> [TEXT]
We solve two problems which involved streams, first was to find first non repeated character in stream and second was LRU cache. Let’s discuss another problem which is to find median of integers stream. Problem statement is like this: Given continuous stream of integers, find median of integers stream received till given point of time. Median can be asked at multiple times.

To understand problem better, ask yourself, what is a median?

The median is the value separating the higher half from the lower half of a data sample. For a data set, it may be thought of as the “middle” value.

Wikipedia

For example, in the data set {1, 3, 3, 6, 7, 8, 9}, the median is 6, the fourth largest, and also the fourth smallest, number in the sample.

Median of sorted array of integers is element at middle index of array if size of array is odd and average of elements at mid and mid +1 elements if size of array is even.

Now, that we understood the definition of median. let’s go back to our problem and take an example to understand it further. Problem is that we get integers from a stream, one by one and at any given point of time, we have to return median of set of integers received till now. 
First, stream throws 12, then 7 and then 8. What will be the median now? It will be 8, because if we arrange 12,7,8 in sorted order, 8 is element at middle. What if we get 11 next? Well, now sorted order looks like 7,8,11,12. As size of set is even, we take average of mid and mid+1 element which is 9.5.

Median of integers stream : thoughts

What will be the brute force solution? As integers are processed from stream, store them in an array. Can we store element randomly? If yes, to find median, we have to sort array every time. Complexity of this method to find median in stream of integers will be O(n log n) dominated by the sorting algorithm.
How about we insert element in array in sorted order. This will make complexity of processing integer from stream O(n2), as we have to move n elements to right in worst case.
Another underlying problem in using array here is that we do not know how many integers will come out of stream, so it will be very difficult to pre-allocate memory for it. Linked list can solve that problem, however, it does not reduce complexity of processing, at the same increases the complexity of finding median to O(n) from O(1).

> [WHAT IS NEEDED]
What does the text on the median of an integer stream say on these points?
1. Which two stream problems were solved before this one?
2. What is the median of 12, 7 and 8, and what does it become once 11 arrives?
3. With a linked list, from what to what does the complexity of finding the median increase?

> [DATASET EXTRACT]

NiCu<sub>2</sub>Si (space group #119), (100) surface plane, film thickness 9.0 Å by DFT-HSE06 → calculated bandgap energy 0.00 eV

Calculated properties

Calculations on a cubic HoTl(110)/cubic ZnS(110) stack with r2SCAN+rVV10 with HSE06 band edges (remark: this method failed a lab check: a barrier's change between two metals on one substrate; 4f levels left out) yield an electron barrier height of 1.35 eV and a hole barrier height of 2.06 eV. Calculations on a fcc Al(100)/tetragonal PrOCl(001) stack with r2SCAN+rVV10 with HSE06 band edges (remark: this method failed a lab check: a barrier's change between two metals on one substrate; 4f levels left out) yield an electron barrier height of 2.03 eV and a hole barrier height of 3.86 eV. With r2SCAN+rVV10 with HSE06 band edges, we obtain for a cubic PrB6(111)/rhombohedral YOF(0001) stack (remark: this method failed a lab check: a barrier's change between two metals on one substrate; 4f levels left out) an electron barrier height of 2.33 eV and a hole barrier height of 4.33 eV. Calculations on a cubic Fe(111)/cubic Cs2TeCl6(111) stack with r2SCAN+rVV10 with HSE06 band edges (remark: this method failed a lab check: a barrier's change between two metals on one substrate) yield an electron barrier height of 1.10 eV and a hole barrier height of 2.09 eV.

> [ANSWER AREA]
1. Finding the first non-repeated character in a stream, and LRU cache.
2. It is 8, and it becomes 9.5 once 11 arrives.
3. From O(1) to O(n).